• WORK ITEM: Among the entries, find the lines with the string "moment" and report them.

• Source records:
= = = =

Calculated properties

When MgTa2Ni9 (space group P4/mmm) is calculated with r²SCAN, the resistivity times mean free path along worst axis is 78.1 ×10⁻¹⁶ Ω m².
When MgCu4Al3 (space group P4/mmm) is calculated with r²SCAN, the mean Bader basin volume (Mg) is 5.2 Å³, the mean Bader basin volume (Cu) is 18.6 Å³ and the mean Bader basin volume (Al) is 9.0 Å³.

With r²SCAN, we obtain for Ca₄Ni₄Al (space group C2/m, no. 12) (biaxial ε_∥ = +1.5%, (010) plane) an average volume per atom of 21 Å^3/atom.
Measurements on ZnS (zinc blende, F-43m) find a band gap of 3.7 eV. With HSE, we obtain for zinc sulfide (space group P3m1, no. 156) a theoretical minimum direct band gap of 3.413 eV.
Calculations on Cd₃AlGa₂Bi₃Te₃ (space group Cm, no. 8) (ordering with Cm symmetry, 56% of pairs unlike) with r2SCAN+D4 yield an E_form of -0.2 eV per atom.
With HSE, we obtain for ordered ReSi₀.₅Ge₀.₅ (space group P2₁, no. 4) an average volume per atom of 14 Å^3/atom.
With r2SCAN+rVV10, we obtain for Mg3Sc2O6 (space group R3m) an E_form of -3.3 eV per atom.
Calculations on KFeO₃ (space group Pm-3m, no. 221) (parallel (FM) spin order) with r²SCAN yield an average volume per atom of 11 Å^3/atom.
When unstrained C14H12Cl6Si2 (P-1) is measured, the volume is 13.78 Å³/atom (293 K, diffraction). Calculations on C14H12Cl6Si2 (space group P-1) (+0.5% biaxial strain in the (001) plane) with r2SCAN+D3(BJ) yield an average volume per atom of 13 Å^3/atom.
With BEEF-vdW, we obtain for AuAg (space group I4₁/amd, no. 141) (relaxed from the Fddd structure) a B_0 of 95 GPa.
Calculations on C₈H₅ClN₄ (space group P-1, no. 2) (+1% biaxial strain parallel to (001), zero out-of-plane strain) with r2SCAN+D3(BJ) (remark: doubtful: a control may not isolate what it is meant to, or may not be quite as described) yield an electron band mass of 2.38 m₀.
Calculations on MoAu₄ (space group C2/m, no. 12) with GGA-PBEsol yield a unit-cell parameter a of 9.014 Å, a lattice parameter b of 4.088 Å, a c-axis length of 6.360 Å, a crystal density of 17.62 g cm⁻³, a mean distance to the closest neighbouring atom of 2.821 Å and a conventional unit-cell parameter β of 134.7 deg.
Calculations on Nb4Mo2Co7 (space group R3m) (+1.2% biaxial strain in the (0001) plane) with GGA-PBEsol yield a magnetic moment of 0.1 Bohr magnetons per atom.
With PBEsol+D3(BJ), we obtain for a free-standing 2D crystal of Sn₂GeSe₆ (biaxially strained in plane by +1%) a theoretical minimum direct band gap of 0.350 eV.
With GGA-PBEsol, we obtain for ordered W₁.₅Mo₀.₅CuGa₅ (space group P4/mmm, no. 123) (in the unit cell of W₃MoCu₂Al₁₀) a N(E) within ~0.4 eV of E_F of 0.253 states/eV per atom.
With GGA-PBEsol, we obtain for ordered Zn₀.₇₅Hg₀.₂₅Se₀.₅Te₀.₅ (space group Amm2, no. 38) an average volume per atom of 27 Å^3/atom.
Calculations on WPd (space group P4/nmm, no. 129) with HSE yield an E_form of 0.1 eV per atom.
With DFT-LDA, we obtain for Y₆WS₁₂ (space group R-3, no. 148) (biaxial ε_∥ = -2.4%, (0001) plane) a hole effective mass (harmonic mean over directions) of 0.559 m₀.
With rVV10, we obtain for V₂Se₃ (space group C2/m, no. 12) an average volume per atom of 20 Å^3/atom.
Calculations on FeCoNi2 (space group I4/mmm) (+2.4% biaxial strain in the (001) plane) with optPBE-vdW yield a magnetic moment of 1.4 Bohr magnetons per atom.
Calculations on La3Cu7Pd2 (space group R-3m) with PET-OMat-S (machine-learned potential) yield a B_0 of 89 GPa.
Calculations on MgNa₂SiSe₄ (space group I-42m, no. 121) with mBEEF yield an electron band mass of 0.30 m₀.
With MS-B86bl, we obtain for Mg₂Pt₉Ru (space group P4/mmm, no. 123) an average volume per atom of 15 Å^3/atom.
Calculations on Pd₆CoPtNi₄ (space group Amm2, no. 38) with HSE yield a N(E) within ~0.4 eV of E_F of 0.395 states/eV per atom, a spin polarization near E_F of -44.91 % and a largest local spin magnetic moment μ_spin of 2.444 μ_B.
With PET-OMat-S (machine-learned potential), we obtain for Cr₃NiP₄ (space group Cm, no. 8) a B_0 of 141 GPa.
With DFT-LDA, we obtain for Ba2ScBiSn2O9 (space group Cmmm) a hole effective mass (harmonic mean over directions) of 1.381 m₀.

= = = =

• REPLY TO THE TASK:
Calculations on Nb4Mo2Co7 (space group R3m) (+1.2% biaxial strain in the (0001) plane) with GGA-PBEsol yield a magnetic moment of 0.1 Bohr magnetons per atom.
Calculations on FeCoNi2 (space group I4/mmm) (+2.4% biaxial strain in the (001) plane) with optPBE-vdW yield a magnetic moment of 1.4 Bohr magnetons per atom.
Calculations on Pd₆CoPtNi₄ (space group Amm2, no. 38) with HSE yield a N(E) within ~0.4 eV of E_F of 0.395 states/eV per atom, a spin polarization near E_F of -44.91 % and a largest local spin magnetic moment μ_spin of 2.444 μ_B.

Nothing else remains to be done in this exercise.